Would Wayne County residents rather pay for a new school or jail with sales tax money or with property tax money?

Is the county meeting the transportation needs of its citizens?

And are residents familiar with the public health care services available to them?

Those are questions county residents might have a chance to respond to should county commissioners follow through on a proposed countywide survey.

The county has not committed to conducting the survey, but commissioners have talked about how such a poll of residents might help guide them in their decisions.

"Most of the time we know who the movers and shakers are, but how about the other guys, the other 95 percent?" Commissioner J.D. Evans said at a meeting last week.
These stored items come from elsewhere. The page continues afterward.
Estimates from a network trained on simulations for real and hypothetical materials

## C12H20AuN3Se in P-1, no. 2, (212) slab, from the bulk band edges
ML-DFT (r2SCAN) results
ionization energy: 5.19 eV

## Ba7Ga2Se6F8 in C2/m, (010) surface, from the bulk band edges
ML-hybrid DFT (HSE06) results
ionization energy: 4.51 eV

## Ba2CdB6O12 in R-3, no. 148, (0001) slab, from the bulk band edges
ML-DFT (r2SCAN) results
ionization energy: 5.64 eV

## ZnC12N2H10I2 in P-1, no. 2, (1-11) slab, from the bulk band edges
ML-r²SCAN+rVV10 results
ionization energy: 5.88 eV

## Sn4(P2Se6)3 in P-1, no. 2, (-111) slab, from the bulk band edges
ML-r²SCAN+rVV10 results
ionization energy: 5.62 eV

## Cd2Ge2SbP3 in C2, no. 5, (100) slab, from the bulk band edges
ML-hybrid DFT (HSE06) results
ionization energy: 5.27 eV

## TlBiF4 in P21/m, no. 11, (121) slab, from the bulk band edges
ML-DFT (r2SCAN) results
ionization energy: 6.73 eV

## MgAl2As2O7 in R32, (10-11) surface, from the bulk band edges
ML-DFT (r2SCAN) results
ionization energy: 6.50 eV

Machine-learning estimates (not simulated directly).

Formula & Space group & System & Method & Formation energy [eV] \\
\hline
Bi₄Sb₂O₉ & #15 & neutral O vacancy, O-rich chemical potentials & ML-r2SCAN+rVV10 & 3.2 \\
CsK₃Na₂Bi₂ & #156 & neutral K vacancy, K-rich chemical potentials & ML-r2SCAN+rVV10 & 1.1 \\
CoPd7Pt4Rh32 & C2/m & neutral Rh vacancy, Rh-rich & ML-r2SCAN meta-GGA & 1.2 \\
YMn₄B₂ & #136 & neutral B vacancy, B-rich chemical potentials & ML-r2SCAN meta-GGA & 2.0 \\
Estimates, from a fitted model

For each compound: ML-estimated energy gap [electronvolts]; ML-estimated polycrystalline bulk modulus [gigapascals]
Cu0.73Fe0.27O, 1.43 133
Al0.6In0.4N, 3.23 173
Sr0.02Pb0.98Te, 0.34 41.1
Rb0.02Na1.98ZrSe3, 2.07 33.1
Co2O4Y, 1.64 175
InGaCu2Te3.2Se0.8, 1.15 50
GeO2Zn, 3.13 66
Bi8I6O33Pb3, 2.88 61
Sc2TiS5, 0.96 70
Bi4Eu3O9, 1.65 61
LaOTeZn (P4/nmm), 2.26 60
Sc1.96Pd0.04Te3, 0.53 42.9
In2S2Se, 1.98 33.5
RbPrNb2O7, 3.51 83
GaSe4SiTl, 2.32 25.2
K2O3Ti (C2/c), 4.21 51
As0.2Sb1.8O3, 3.29 33.0
BaKPSSe3, 3.00 19.5
SnSe0.9O0.1 (Fm-3m), 0.53 48.1
Tl2SnTe3, 0.34 19.4
Cu2GeSe2.37S0.63, 1.11 69
CsNd4Te6, 1.18 30.8
Te0.9Se0.1, 0.47 20.3
CdCl2H8N4 (C2/m), 5.03 23.0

Values estimated by a neural network for possibly hypothetical materials.

When the MgTe0.5625S0.4375/Cd0.8125Mg0.1875S0.4375Se0.5625 heterojunction, (110) orientation, at the in-plane lattice constant of InP is calculated with ML-HSE06 with spin–orbit coupling (remark: this method failed a lab check), the CBO (Cd0.8125Mg0.1875S0.4375Se0.5625 − MgS0.4375Te0.5625) is -1.22 eV.
We ran ML-r2SCAN on the (100) face of NiO4PRb (space group P21) (from the bulk band edges) and found that its VBM depth below vacuum is 5.18 eV.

Estimates, from a fitted model

The ML-estimated coefficient of linear thermal expansion of Ga1.22Fe0.78O3 is 8.8 10⁻⁶/K at ambient temperature. Ni₀.₉Zn₀.₁? ML-estimated CTE is 14.2 10⁻⁶/K.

Learned estimates of DFT results for possibly hypothetical materials (not calculations)

At the ML-r2SCAN+rVV10 level, Ir(001) bonded to NaF(001) (remark: this method failed a lab check) shows a work of adhesion (at most twice the metal's surface energy) of 0.460 J/m².
At the ML-r2SCAN+U level, Sc2Co2O7 (space group C2/m) shows a largest atomic moment of 2.54 μB.
According to ML-HSE06, B8H16CuIN2 (space group C222_1) has a predicted least direct gap of 4.60 eV.
According to ML-r²SCAN, Al2In5Sn5 (space group P-1) has a permittivity at 633 nm (ε1) of -39.8.
At the ML-r²SCAN level, Mg2Co3Zr (space group R-3m) shows a reflectance (633 nm) of 57.7 %.
According to ML-r²SCAN, Y2Ca2Sc15 (space group R-3m) has a reflectance (450 nm) of 50.3 %.
According to ML-r²SCAN, Mg10Sc4Zn3In2Ga (space group R-3m) has an elastic constant (C33) of 119 GPa.
According to ML-r²SCAN, V4W3Pt (space group Pmmm) has an interband ε2 (1.25 eV) of 51.2.
According to ML-HSE06, Ac2CoO4 (space group I4/mmm) has a reflectance below the gap of 0.128.
According to ML-r²SCAN, YPd2SnP (space group P4/nmm) has a states at Fermi level with spin-orbit coupling of 0.381 per eV per atom.
According to ML-r2SCAN+rVV10, the I-42d ZnGeP2(110)/Fm-3m TiN(100) interface has a shortest distance across of 2.49 Å.
According to ML-r²SCAN, Rb2NaRh3F12 (space group R-3m) has an electron density of states mass of 10.5 m_e.
According to ML-r2SCAN+rVV10 with HSE06 band edges, the I222 Ag2BaSnS4(001)/Fd-3m Ge(100) interface has a conduction offset (film less substrate) of 0.08 eV.
According to ML-r²SCAN, RbCd2Cl5 (space group Cmcm) has a r2SCAN gap without the coupling of 3.50 eV.
According to ML-r2SCAN+U shifted to the HSE06 gap, SrPaTaO6 (space group P-31c) has an onset of direct absorption at 1 per μm of 5.59 eV.
According to ML-r²SCAN, Ca3Ir2Zn9 (space group Immm) has a universal anisotropy index of 0.78.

Tollie Mitchell, program director for Insight Research of Greensboro, told commissioners at the meeting that a survey would take about three months to complete.

"What do you want to know and who do you want to know it from?" Mitchell said. "Also, it is good to have background information about the people who respond such as how long they have lived in the county, where do they live in the county, whether they are retired military."

He said his company works to minimize bias in the questions.

"We are not trying to lead people in one direction or another," he said. "We just want to help you find out what people really think."

The most common ways to conduct the surveys are through first class mailings, the Internet, meetings or even by phone calls, he said.

County Manager Lee Smith said commissioners would have the next few weeks to come up with possible ideas for the survey. Those ideas would then be discussed during a board meeting. There was no indication of when the survey might be taken.

Smith said the survey process is more complex than most people realize and that is why he believed the county needed an expert, "because you don't want to guide or mislead, and to ensure it is fair, reasonable and makes sense."

The survey would be a sampling of county residents because of the prohibitive cost of surveying every one of the county's 120,000 residents, Smith pointed out. But he added that any resident who wished to be part of the survey would be included.

Commissioner Steve Keen said he thinks Mitchell and Smith are on the "right track."

"I understand planning, but sometimes I hate to put surveys together because it just throws away money," Keen said. "There is a lot of money being thrown away on surveys. My concern is understanding the people. I want to know who they are and make them part of the process."

Keen said he wants to ensure that the survey produces a fair picture of the county and is not skewed in any way. The company conducting the survey needs to make sure it gets a good cross-section of responses, he said.

"By understanding that I would hope that you would get some input from not just the county manager, but the county commissioners because we are in districts and we represent those segments, those parts," he said. "And the people in the western part of Wayne County, they are different basically who they are and who their identity is with than the eastern part of Wayne County. I need to see something before I OK anything."

Smith said he was asking for the commissioners' input.

Commissioner Jack Best asked how much the survey would cost.

"I have never seen one go over $25,000," Mitchell said.

The longer and more complicated the survey, the more the cost, he said.

Smith has said the project would probably cost the county $10,000 to $12,000.